Question regarding G104/GF114 Obtaining peak performance

Greetings,

I have a kernel application that reaches 79% of floating point peak on GF100/GF110 (91% of instruction peak including load/store and synchronization). I have just started to test the kernel on a GTX 560, and I have disappointingly found that the fraction of peak flops has decreased to 57%. Naively I was expecting it to go up since GF114 is a superscalar architecture and can overlap the execution of the load/store pipeline and the floating point pipeline.

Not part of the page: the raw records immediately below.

A fitted model's guesses for materials that may not exist (not calculations).

Calculations on a (010)-oriented surface of CCoTS (Pc) (from the bulk band edges) with ML-HSE06 yield a valence band maximum below the vacuum level of 6.01 eV.
With ML-HSE06, we obtain for a (111)-oriented surface of Al2CS (I-42d) (from the bulk band edges) a valence band maximum below the vacuum level of 6.27 eV.
With ML-r2SCAN, we obtain for a (100)-oriented surface of Zn4GaCN5 (P21/c) (from the bulk band edges) a valence band maximum below the vacuum level of 5.13 eV.
Calculations on the (011) surface of Na4CuSi2O7 (P-1) (from the bulk band edges) with ML-HSE06 yield a valence band maximum below the vacuum level of 5.45 eV.
Calculations on a (110)-oriented surface of Al2Si4O12 (C2) (from the bulk band edges) with ML-HSE06 yield a valence band maximum below the vacuum level of 9.01 eV.
Calculations on the (100) surface of K3Bi2V3O12 (C2/c) (from the bulk band edges) with ML-HSE06 yield a valence band maximum below the vacuum level of 6.18 eV.
Calculations on the (001) surface of AgPb8Se6Cl5 (C2/m) (from the bulk band edges) with ML-r2SCAN+rVV10 yield a valence band maximum below the vacuum level of 5.33 eV.
Calculations on the (110) surface of Mg2SiTe4 (Pnma) (from the bulk band edges) with ML-HSE06 yield a valence band maximum below the vacuum level of 6.08 eV.
Calculations on the (011) surface of FeTe2 (Pnnm) (from the bulk band edges) with ML-r2SCAN yield a valence band maximum below the vacuum level of 4.58 eV.
With ML-HSE06, we obtain for a (001)-oriented surface of Rb2BiWO8P (Ibca) (from the bulk band edges) a valence band maximum below the vacuum level of 6.96 eV.
Calculations on a (2-11)-oriented surface of Nb2Bi4O11 (P-1) (from the bulk band edges) with ML-HSE06 yield a valence band maximum below the vacuum level of 6.81 eV.
Calculations on a (001)-oriented surface of C4H8F4O2Te (C2/c) (from the bulk band edges) with ML-HSE06 yield a valence band maximum below the vacuum level of 7.29 eV.
Calculations on a (010)-oriented surface of MgZnGeO4 (Cmcm) (from the bulk band edges) with ML-HSE06 yield a valence band maximum below the vacuum level of 9.12 eV.
Calculations on the (20-1) surface of Sr3B2(PO4)4 (C2/c) (from the bulk band edges) with ML-HSE06 yield a valence band maximum below the vacuum level of 8.73 eV.
With ML-r2SCAN, we obtain for a (110)-oriented surface of Ba2LaC3O9F (P21/m) (from the bulk band edges) a valence band maximum below the vacuum level of 5.99 eV.
Calculations on a (10-17)-oriented surface of ThMgN2 (R-3m) (from the bulk band edges) with ML-HSE06 yield a valence band maximum below the vacuum level of 3.51 eV.
With ML-HSE06, we obtain for a (001)-oriented surface of silver thiogallate (I-42m) (from the bulk band edges) a valence band maximum below the vacuum level of 6.17 eV.
Calculations on a (101)-oriented surface of zinc tin phosphide (I-42d) (from the bulk band edges) with ML-HSE06 yield a valence band maximum below the vacuum level of 5.10 eV.
With ML-r2SCAN, we obtain for a (10-10)-oriented surface of Tb3MoO9B (P63) (from the bulk band edges) (remark: 4f levels left out) a valence band maximum below the vacuum level of 7.73 eV.
Calculations on the (30-1) surface of Bi2(CO3)3 (Cm) (from the bulk band edges) with ML-HSE06 yield a valence band maximum below the vacuum level of 7.75 eV.
With ML-r2SCAN+rVV10, we obtain for a (101)-oriented surface of SnAuYS3 (Pnma) (from the bulk band edges) a valence band maximum below the vacuum level of 5.10 eV.
Calculations on a (001)-oriented surface of titanium(IV) carbonate (P21/c) (from the bulk band edges) with ML-r2SCAN yield a valence band maximum below the vacuum level of 8.57 eV.
Calculations on a (021)-oriented surface of AgNa3S2 (Ibam) (from the bulk band edges) with ML-HSE06 yield a valence band maximum below the vacuum level of 4.27 eV.
Calculations on the (010) surface of Fr2Zn8PdSe6S4 (P21/c) (from the bulk band edges) with ML-r2SCAN+rVV10 yield a valence band maximum below the vacuum level of 4.93 eV.
With ML-HSE06, we obtain for the (101) surface of SrI2 (Pnma) (from the bulk band edges) a valence band maximum below the vacuum level of 7.19 eV.
With ML-HSE06, we obtain for a (110)-oriented surface of Mg4TeS3 (Pm-3m) (from the bulk band edges) a valence band maximum below the vacuum level of 5.13 eV.
With ML-HSE06, we obtain for a (331)-oriented surface of barium selenide (Fm-3m) (from the bulk band edges) a valence band maximum below the vacuum level of 4.85 eV.
Calculations on the (110) surface of Na4Sn3Pb9S8 (P-4) (from the bulk band edges) with ML-r2SCAN+rVV10 yield a valence band maximum below the vacuum level of 4.05 eV.
Calculations on a (111)-oriented surface of Zn2RaSi2O7 (Cmcm) (from the bulk band edges) with ML-r2SCAN yield a valence band maximum below the vacuum level of 6.15 eV.
With ML-HSE06, we obtain for a (110)-oriented surface of dicalcium ferrite (P23) (from the bulk band edges) a valence band maximum below the vacuum level of 5.47 eV.
Calculations on a (0001)-oriented surface of GaTlZn2O5 (P63/mmc) (from the bulk band edges) with ML-HSE06 yield a valence band maximum below the vacuum level of 7.12 eV.
Calculations on a (11-29)-oriented surface of GeTaN3 (P61) (from the bulk band edges) with ML-HSE06 yield a valence band maximum below the vacuum level of 6.85 eV.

an ML model of a dielectric-dependent hybrid + spin-orbit coupling gives the interface of SrSnO3 with K0.5Ag0.5Ta0.25Nb0.75O3, coherently strained to (001)-oriented LaScO3 (remark: this method failed a lab check) a valence-band offset (SrSnO3 minus K0.5Ag0.5Ta0.25Nb0.75O3) of -0.90 eV.

an ML model of a dielectric-dependent hybrid + spin-orbit coupling gives the interface of PbSnO3 with KNbO3, coherently strained to (001)-oriented KTaO3 (remark: this method failed a lab check) a valence-band offset (PbSnO3 minus KNbO3) of 0.41 eV.

an ML model of a dielectric-dependent hybrid + spin-orbit coupling gives the interface of PbTiO3 with BaHf0.25Ge0.75O3, coherently strained to (001)-oriented SrTiO3 (remark: this method failed a lab check) a valence-band offset (PbTiO3 minus BaHf0.25Ge0.75O3) of 1.31 eV.

an ML model of a dielectric-dependent hybrid + spin-orbit coupling predicts that the interface of La0.5Y0.5ScO3 with Y0.5Bi0.5ScO3, coherently strained to (001)-oriented KTa0.5Sb0.5O3 (remark: this method failed a lab check) has a valence-band offset (La0.5Y0.5ScO3 minus Y0.5Bi0.5ScO3) of -0.91 eV.

an ML model of a dielectric-dependent hybrid + spin-orbit coupling predicts that the interface of KTa0.5Nb0.5O3 with Ca0.5Pb0.5ZrO3, coherently strained to (001)-oriented KTaO3 (remark: this method failed a lab check) has a valence-band offset (KTa0.5Nb0.5O3 minus Ca0.5Pb0.5ZrO3) of -1.06 eV.

an ML model of a dielectric-dependent hybrid + spin-orbit coupling gives the interface of AgTaO3 with KNbO3, coherently strained to (001)-oriented LaScO3 (remark: this method failed a lab check) a valence-band offset (AgTaO3 minus KNbO3) of 0.31 eV.

an ML model of a dielectric-dependent hybrid + spin-orbit coupling gives the interface of LaGaO3 with KTa0.5Sb0.5O3, coherently strained to (001)-oriented SrZr0.25Ti0.75O3 (remark: this method failed a lab check) a valence-band offset (LaGaO3 minus KTa0.5Sb0.5O3) of 0.37 eV.

an ML model of a dielectric-dependent hybrid + spin-orbit coupling predicts that the interface of β-(Al0.125Ga0.875)2O3 with β-Al0.75In0.5Ga0.75O3, coherently strained to (−201)-oriented β-Al0.5In0.5GaO3 (remark: this method failed a lab check) has a valence-band offset (β-Al0.25Ga1.75O3 minus β-Al0.75In0.5Ga0.75O3) of -0.15 eV.

an ML model of a dielectric-dependent hybrid + spin-orbit coupling predicts that the interface of β-(Al0.75In0.25)2O3 with β-(Al0.25Ga0.75)2O3, coherently strained to (001)-oriented β-AlSc0.5Ga0.5O3 (remark: this method failed a lab check) has a valence-band offset (β-Al1.5In0.5O3 minus β-Al0.5Ga1.5O3) of -0.17 eV.

an ML model of a dielectric-dependent hybrid + spin-orbit coupling gives the interface of SrHf0.75Ti0.25O3 with BaTiO3, coherently strained to (001)-oriented KTaO3 (remark: this method failed a lab check) a valence-band offset (SrHf0.75Ti0.25O3 minus BaTiO3) of -0.63 eV.

an ML model of a dielectric-dependent hybrid + spin-orbit coupling predicts that β-Al0.75Ga1.25O3/β-Al1.5In0.5O3 on β-In0.25Ga1.75O3(010) (remark: this method failed a lab check) has a valence-band offset (β-Al0.75Ga1.25O3 minus β-Al1.5In0.5O3) of 0.28 eV.

an ML model of a dielectric-dependent hybrid + spin-orbit coupling predicts that the interface of β-Al1.25In0.25Ga0.5O3 with β-(Al0.75Ga0.25)2O3, coherently strained to (010)-oriented β-Al0.25Ga1.75O3 (remark: this method failed a lab check) has a valence-band offset (β-Al1.25In0.25Ga0.5O3 minus β-Al1.5Ga0.5O3) of -0.01 eV.

an ML model of a dielectric-dependent hybrid + spin-orbit coupling gives the interface of β-(Al0.625Ga0.375)2O3 with β-Al1.25In0.25Ga0.5O3, coherently strained to (−201)-oriented β-Al1.5Ga0.5O3 (remark: this method failed a lab check) a valence-band offset (β-Al1.25Ga0.75O3 minus β-Al1.25In0.25Ga0.5O3) of -0.27 eV.

an ML model of a dielectric-dependent hybrid + spin-orbit coupling gives AgTa0.25Nb0.75O3/SrZrO3 on PbHfO3(001) (remark: this method failed a lab check) a valence-band offset (AgTa0.25Nb0.75O3 minus SrZrO3) of 1.20 eV.

an ML model of a dielectric-dependent hybrid + spin-orbit coupling gives the interface of Sr0.5Pb0.5TiO3 with La0.5Bi0.5ScO3, coherently strained to (001)-oriented SrTiO3 (remark: this method failed a lab check) a valence-band offset (Sr0.5Pb0.5TiO3 minus La0.5Bi0.5ScO3) of 0.17 eV.

an ML model of a dielectric-dependent hybrid + spin-orbit coupling predicts that the interface of PbHfO3 with YIn0.5Lu0.5O3, coherently strained to (001)-oriented Ba0.5Pb0.5HfO3 (remark: this method failed a lab check) has a valence-band offset (PbHfO3 minus YIn0.5Lu0.5O3) of 0.49 eV.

My kernel uses all available 63 registers per thread, for a 33% occupancy, and 8 thread blocks per SM. This appears to work well on GF100/GF110 but doesn’t do so well on GF114. Does GF114 have additional restrictions with respect to occupancy requirements to hide latency?

For those that are interested, the paper describing this work is here and the source code is here.

Thanks.

Remember that this arch requires som ILP to exploit the extra set of SP:s, otherwise you will theoretically only reach 66%.

My kernel has bags of ILP: it consists of an unrolled loop, each iteration of which has 128 fma, 1 global load, 2 shared stores, 16 shared loads and one thread sync. The shared loads are completely independent and the fma instructions are divided into summations to 32 independent accumulators.

I’m guessing that ILP can’t fully be realized because of register pressure.